**What to work on**. Give the lines of the material verbatim, from the first line to the line with "3. MgZn₃S₂Se₂ (Pm): DFT-PBE", including both.

**Records for this task**.
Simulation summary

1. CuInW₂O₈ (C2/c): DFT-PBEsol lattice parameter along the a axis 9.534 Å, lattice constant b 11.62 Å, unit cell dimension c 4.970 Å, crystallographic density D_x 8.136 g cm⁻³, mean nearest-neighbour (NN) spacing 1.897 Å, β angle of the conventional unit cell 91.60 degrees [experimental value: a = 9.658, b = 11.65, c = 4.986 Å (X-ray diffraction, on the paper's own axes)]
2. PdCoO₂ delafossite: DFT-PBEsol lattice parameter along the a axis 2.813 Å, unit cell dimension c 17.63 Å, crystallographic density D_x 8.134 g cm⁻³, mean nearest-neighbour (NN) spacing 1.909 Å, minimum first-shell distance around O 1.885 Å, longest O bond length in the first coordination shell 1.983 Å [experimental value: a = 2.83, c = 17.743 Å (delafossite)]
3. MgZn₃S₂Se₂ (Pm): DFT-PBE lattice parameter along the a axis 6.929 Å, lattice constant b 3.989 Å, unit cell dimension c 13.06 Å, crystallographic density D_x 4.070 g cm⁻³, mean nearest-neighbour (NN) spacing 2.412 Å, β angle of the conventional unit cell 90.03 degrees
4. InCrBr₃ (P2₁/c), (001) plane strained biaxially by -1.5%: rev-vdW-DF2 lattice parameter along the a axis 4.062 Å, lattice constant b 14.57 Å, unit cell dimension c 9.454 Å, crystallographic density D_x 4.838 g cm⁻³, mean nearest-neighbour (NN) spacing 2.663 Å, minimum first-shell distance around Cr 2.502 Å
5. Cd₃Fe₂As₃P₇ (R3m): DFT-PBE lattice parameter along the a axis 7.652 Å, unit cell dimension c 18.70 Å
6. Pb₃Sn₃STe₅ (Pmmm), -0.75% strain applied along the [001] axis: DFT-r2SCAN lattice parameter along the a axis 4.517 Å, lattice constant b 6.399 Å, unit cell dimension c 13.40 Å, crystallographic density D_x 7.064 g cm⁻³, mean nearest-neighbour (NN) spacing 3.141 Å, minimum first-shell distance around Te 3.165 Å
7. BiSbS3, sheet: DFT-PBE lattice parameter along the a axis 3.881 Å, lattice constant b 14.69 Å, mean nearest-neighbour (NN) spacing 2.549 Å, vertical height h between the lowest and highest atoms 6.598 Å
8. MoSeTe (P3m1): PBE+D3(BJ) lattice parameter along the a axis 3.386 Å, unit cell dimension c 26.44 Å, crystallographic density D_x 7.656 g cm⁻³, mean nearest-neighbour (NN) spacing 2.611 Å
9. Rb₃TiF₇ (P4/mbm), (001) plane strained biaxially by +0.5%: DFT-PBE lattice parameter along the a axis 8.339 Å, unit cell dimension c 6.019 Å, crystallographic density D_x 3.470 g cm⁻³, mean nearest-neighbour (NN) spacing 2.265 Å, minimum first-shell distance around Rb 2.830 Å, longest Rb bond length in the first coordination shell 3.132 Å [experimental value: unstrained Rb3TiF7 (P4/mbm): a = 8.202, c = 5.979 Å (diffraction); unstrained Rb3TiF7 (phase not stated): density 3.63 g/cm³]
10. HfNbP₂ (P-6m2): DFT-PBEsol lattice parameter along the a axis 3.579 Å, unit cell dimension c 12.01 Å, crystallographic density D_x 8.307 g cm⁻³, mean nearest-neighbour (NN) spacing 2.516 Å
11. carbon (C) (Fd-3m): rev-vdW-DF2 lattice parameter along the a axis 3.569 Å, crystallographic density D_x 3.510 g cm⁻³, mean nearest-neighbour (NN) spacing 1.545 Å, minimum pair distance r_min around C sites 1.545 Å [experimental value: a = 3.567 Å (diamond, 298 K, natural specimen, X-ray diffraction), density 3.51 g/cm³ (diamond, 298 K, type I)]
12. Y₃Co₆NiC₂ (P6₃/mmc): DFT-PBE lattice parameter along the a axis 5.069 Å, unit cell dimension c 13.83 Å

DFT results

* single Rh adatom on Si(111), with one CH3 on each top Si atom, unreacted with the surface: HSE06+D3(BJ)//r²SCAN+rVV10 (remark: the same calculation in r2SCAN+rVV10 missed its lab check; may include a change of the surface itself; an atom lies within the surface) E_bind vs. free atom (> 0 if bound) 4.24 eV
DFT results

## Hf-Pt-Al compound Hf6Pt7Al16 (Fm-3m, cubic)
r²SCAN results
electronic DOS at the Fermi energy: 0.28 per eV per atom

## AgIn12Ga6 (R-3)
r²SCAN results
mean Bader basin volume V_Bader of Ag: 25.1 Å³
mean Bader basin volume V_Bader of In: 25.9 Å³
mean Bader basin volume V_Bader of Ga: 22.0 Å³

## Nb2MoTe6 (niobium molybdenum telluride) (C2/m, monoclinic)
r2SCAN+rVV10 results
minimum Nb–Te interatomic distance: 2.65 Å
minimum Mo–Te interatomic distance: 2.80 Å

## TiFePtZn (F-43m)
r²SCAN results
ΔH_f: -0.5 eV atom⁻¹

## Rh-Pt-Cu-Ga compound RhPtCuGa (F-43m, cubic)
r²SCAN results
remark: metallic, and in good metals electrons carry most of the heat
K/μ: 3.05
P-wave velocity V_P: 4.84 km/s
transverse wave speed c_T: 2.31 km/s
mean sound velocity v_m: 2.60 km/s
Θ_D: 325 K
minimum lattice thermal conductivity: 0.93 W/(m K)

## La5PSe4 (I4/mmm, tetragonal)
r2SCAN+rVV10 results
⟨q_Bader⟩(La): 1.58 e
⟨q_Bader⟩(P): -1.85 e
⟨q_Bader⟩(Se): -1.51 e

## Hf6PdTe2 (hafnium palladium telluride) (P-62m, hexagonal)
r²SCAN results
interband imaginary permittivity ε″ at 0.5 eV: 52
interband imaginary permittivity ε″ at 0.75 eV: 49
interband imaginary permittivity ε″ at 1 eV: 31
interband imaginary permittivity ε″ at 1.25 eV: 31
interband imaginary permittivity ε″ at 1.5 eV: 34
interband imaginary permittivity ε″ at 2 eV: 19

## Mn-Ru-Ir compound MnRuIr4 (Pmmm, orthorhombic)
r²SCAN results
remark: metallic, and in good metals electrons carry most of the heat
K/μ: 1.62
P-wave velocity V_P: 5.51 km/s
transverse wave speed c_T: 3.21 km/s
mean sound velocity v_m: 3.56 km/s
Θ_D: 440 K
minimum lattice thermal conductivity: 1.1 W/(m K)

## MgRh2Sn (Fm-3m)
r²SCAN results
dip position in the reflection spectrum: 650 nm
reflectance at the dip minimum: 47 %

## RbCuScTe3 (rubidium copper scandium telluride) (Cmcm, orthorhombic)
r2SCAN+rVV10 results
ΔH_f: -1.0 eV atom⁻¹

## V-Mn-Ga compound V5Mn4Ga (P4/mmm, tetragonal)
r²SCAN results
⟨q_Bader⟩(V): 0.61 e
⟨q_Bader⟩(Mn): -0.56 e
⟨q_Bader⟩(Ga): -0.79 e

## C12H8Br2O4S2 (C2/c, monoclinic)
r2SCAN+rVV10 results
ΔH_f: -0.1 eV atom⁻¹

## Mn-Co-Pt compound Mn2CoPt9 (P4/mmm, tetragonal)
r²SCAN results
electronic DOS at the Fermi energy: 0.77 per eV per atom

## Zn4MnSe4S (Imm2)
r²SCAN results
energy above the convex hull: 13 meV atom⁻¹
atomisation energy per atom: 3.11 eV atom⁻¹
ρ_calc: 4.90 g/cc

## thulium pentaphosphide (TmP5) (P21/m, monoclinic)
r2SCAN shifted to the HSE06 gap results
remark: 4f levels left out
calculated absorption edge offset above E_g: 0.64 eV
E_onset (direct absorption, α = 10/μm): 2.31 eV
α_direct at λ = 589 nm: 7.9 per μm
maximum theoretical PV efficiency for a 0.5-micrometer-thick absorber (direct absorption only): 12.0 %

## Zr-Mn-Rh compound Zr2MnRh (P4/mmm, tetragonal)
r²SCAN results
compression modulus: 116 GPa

**Exercise solution**.
Simulation summary

1. CuInW₂O₈ (C2/c): DFT-PBEsol lattice parameter along the a axis 9.534 Å, lattice constant b 11.62 Å, unit cell dimension c 4.970 Å, crystallographic density D_x 8.136 g cm⁻³, mean nearest-neighbour (NN) spacing 1.897 Å, β angle of the conventional unit cell 91.60 degrees [experimental value: a = 9.658, b = 11.65, c = 4.986 Å (X-ray diffraction, on the paper's own axes)]
2. PdCoO₂ delafossite: DFT-PBEsol lattice parameter along the a axis 2.813 Å, unit cell dimension c 17.63 Å, crystallographic density D_x 8.134 g cm⁻³, mean nearest-neighbour (NN) spacing 1.909 Å, minimum first-shell distance around O 1.885 Å, longest O bond length in the first coordination shell 1.983 Å [experimental value: a = 2.83, c = 17.743 Å (delafossite)]
3. MgZn₃S₂Se₂ (Pm): DFT-PBE lattice parameter along the a axis 6.929 Å, lattice constant b 3.989 Å, unit cell dimension c 13.06 Å, crystallographic density D_x 4.070 g cm⁻³, mean nearest-neighbour (NN) spacing 2.412 Å, β angle of the conventional unit cell 90.03 degrees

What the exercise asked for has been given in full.